Rogers and Shaw chose their local news stations over community programming and re-directed those dollars: Shaw’s boost to their declining revenues at Global News was $13 million. If the merger goes through, it’s gone, the equivalent of about 160 Global News salaries across Canada. It would be naive to think Global is just going to eat that $13 million. There will be less news coverage.
Yet there will be a $13 million windfall for Rogers’ City TV stations in four markets —Vancouver, Calgary, Edmonton, and Winnipeg— which will inherit the “community” funding from the former Shaw cable stations in those markets.
The City stations are a distant third or fourth in viewership in each of those markets: in Vancouver they are 1/20th the size of the market-leading Global News. Rogers has not given the Commission even a hint of its hiring or programming plans to close that gap in viewership.
Short a cool $13 million, Global News can still apply to the Independent Local News Fund (ILNF) to mitigate that loss.
The INLF was created by the CRTC in 2016, reallocating a sliver of the existing local expression funding called the Small Market Local Programming Fund, to help local news stations not owned by cable companies and therefore without access to the CRTC’s “community cable” funding. But that $20 million annual funding is already divided up among 20 independent stations such as Hamilton’s CHCH, Victoria’s CHEK, or Newfoundland TV.
The $20 million pie will be divided into thinner slices for all and certainly won’t replace Global’s $13 million.
This is a perverse result for local news, but once again it’s the regulatory chickens coming home to roost.
In 2008 the Commission took the decline of local news seriously and added a 1% revenue tithe (on top of the existing 5%) on cable companies that flowed to all small and mid market local stations in Canada, almost $100 million annually. During the financial crisis the levy increased to 1.5%. But in 2012 the Commission decided to terminate the funding citing a post-crisis surge in advertising revenues which did not in the end materialize.It wasn’t long afterwards that it became undeniable to the CRTC that the financial viability of local news was heading relentlessly downwards (See the graph at the top of this post). And so we got the aforementioned 2016 tweaks to local news funding which reallocated rather than increased the Canadian content funding expected from major cable companies.

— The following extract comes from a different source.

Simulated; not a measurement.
{"formula": "NaPaCl5", "space_group": "C2/c", "property": "electric field gradients and quadrupole couplings", "method": {"name": "r²SCAN+rVV10", "program": "dft", "known_error": "In our tests on 74 crystals, none a known magnet or with a U, 83 quadrupole couplings lay typically 10% from the measured ones, but small ones can be far off, and in four salts with nearly degenerate d orbitals Fe's Mössbauer splittings were mostly 1.6 to 3 times too large."}, "notes": ["The gradients are for atoms at rest. Vzz is the tensor's principal value of largest size. A coupling is the size of eQVzz/h, for the isotope's tabulated quadrupole moment Q (Stone, IAEA, INDC(NDS)-0833, 2021). A site's number counts its element's sites in the structure's order.", "Spin–orbit coupling is left out, which can move the gradients at and beside Pa. In our tests it moved some heavy elements' by next to nothing, and Bi's in Bi₂Se₃ by over half.", "The gradients are those of the magnetic state, whose order, uneven filling of the orbitals or slight distortion can give a site a gradient or an asymmetry that the structure's symmetry forbids. Where it makes a site's atoms differ, the largest is given. An NQR line leaves out the hyperfine field of that order, which would split it.", "The remaining notes are on the crystal's structure and ground state.", "Few compounds of Pa have been made, so a missing competing phase is likelier than usual.", "A partly filled 5f shell has several states in r²SCAN, and a calculation can end in one that is up to 0.1 eV per atom above the lowest, with another gap and another ranking of the magnetic orders.", "r²SCAN puts the filled 5f levels of protactinium too high and the empty ones too low, so the real gap may be much wider than r²SCAN's, as it was by 1.5 to 2 eV in our tests of three dioxides.", "With spin–orbit coupling a gap in r²SCAN+rVV10 is usually too narrow, so it needn't be nearer the real one than the gap without.", "r²SCAN+rVV10 can choose the wrong magnetic order, or give one to a crystal that really has none."], "caution": "Some of these results are doubtful; see the notes after them.", "structure": {"cell": {"a": 11.465, "b": 8.058, "c": 10.402, "beta": 116.22}, "sites": [["Na", "4e", 0, 0.4808, 0.25], ["Pa", "4a", 0, 0, 0], ["Cl", "4e", 0, 0.1129, 0.25], ["Cl", "8f", 0.0729, 0.2998, 0.9731], ["Cl", "8f", 0.2397, 0.0935, 0.6446]], "relaxed_in": "r²SCAN+rVV10", "starting_structure": "a calculated one from the Alexandria database"}, "values": {"sites": {"Na": {"Vzz_1e21_V_per_m2": -0.54, "asymmetry": 0.44, "isotope": "23Na", "quadrupole_coupling_size_MHz": 1.36, "highest_NQR_line_MHz": 0.701}, "Pa": {"Vzz_1e21_V_per_m2": null}, "Cl1": {"Vzz_1e21_V_per_m2": 6.68, "asymmetry": 0.73, "Vzz_axis": "along c", "isotope": "35Cl", "quadrupole_coupling_size_MHz": 13.2, "highest_NQR_line_MHz": 7.16}, "Cl2": {"Vzz_1e21_V_per_m2": -3.3, "asymmetry": 0.98, "isotope": "35Cl", "quadrupole_coupling_size_MHz": 6.52, "highest_NQR_line_MHz": 3.75}, "Cl3": {"Vzz_1e21_V_per_m2": 3.9, "asymmetry": 0.38, "Vzz_axis": "towards a neighbouring Pa", "isotope": "35Cl", "quadrupole_coupling_size_MHz": 7.7, "highest_NQR_line_MHz": 3.94}}}, "ground_state": {"method": "r²SCAN+rVV10", "program": "dft", "energy_above_hull_meV_per_atom": 72, "magnetic_order": "antiferromagnetic", "kind_of_order_is_decided_in_this_method": false}, "notes_on_the_results": {"notes": ["In 10²¹ V/m², Vzz comes out as +36.7 (asymmetry 0.17) at Pa. That isn't given as a value, since the f shell may be partly filled, and this calculation can't be relied on for which of its orbitals are filled.", "By Löwdin's projections, Cl1's p orbital along the axis of Vzz holds 1.69 electrons, and the two across it 1.84 each on average; Cl2's p orbital along the axis of Vzz holds 1.85 electrons, and the two across it 1.79 each on average; Cl3's p orbital along the axis of Vzz holds 1.74 electrons, and the two across it 1.83 each on average. These counts move charge from anions to cations, so they compare only between sites with like neighbours, and to about 0.03 electron. In our tests an imbalance of under 0.2 electron followed the gradient poorly.", "Where the asymmetry is near 1, Vzz's sign and axis say little.", "The remaining notes are on the crystal's structure and ground state.", "The ground state's moments on protactinium are the spins alone, without the orbital moments that spin–orbit coupling brings. The real moments on protactinium, and their order, may be quite different, or they may vanish.", "The magnetic order is undecided, since the lowest states are too close to rank with confidence.", "The gap depends on the order: in r²SCAN+rVV10 and on the same k-points, another state, with a net moment of 1.0 μB per formula unit, has a gap that is 0.12 eV narrower."]}, "run_times": {"this_property": ["r²SCAN+rVV10 single point with electric field gradients (14 atoms, 98 k-points, spin-polarised): 1.8 min on 16 vCPUs (Intel Xeon).", "r²SCAN+rVV10 single point (14 atoms, 98 k-points, spin-polarised): 2.3 min on 16 vCPUs (Intel Xeon).", "Together these used 66 vCPU-minutes."]}}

Corus, which owns Global News along with a strong position in specialty TV channels, has a typical solution to the dilemma of local news: the CRTC should redivide the 5% Canadian content envelope yet again, this time taking money away from films and documentaries funded by the Canada Media Fund and giving it to the ILNF so there is enough money for all of the independent local stations once Global comes looking to replace its $13 million. The beefed up ILNF would have close to $50 million in the kitty.
Corus Submission to CRTC
Does this constant robbing of Peter to pay Paul seem as comical to you as it does to me?
There is a way through however. And that is Bill C-10.
The Liberals announced in November 23rd’s Throne Speech that they will re-introduce their overhaul of the Broadcasting Act. The raison d’être of C-10 is to get Netflix and the other American Internet TV providers to either make their share of Canadian content or make payments to the “5% fund” we use for Canadian content, including local news. Bigger pie, bigger slices.
C-10 is an opportunity to provide long term stable funding for local TV news and the government should seize it.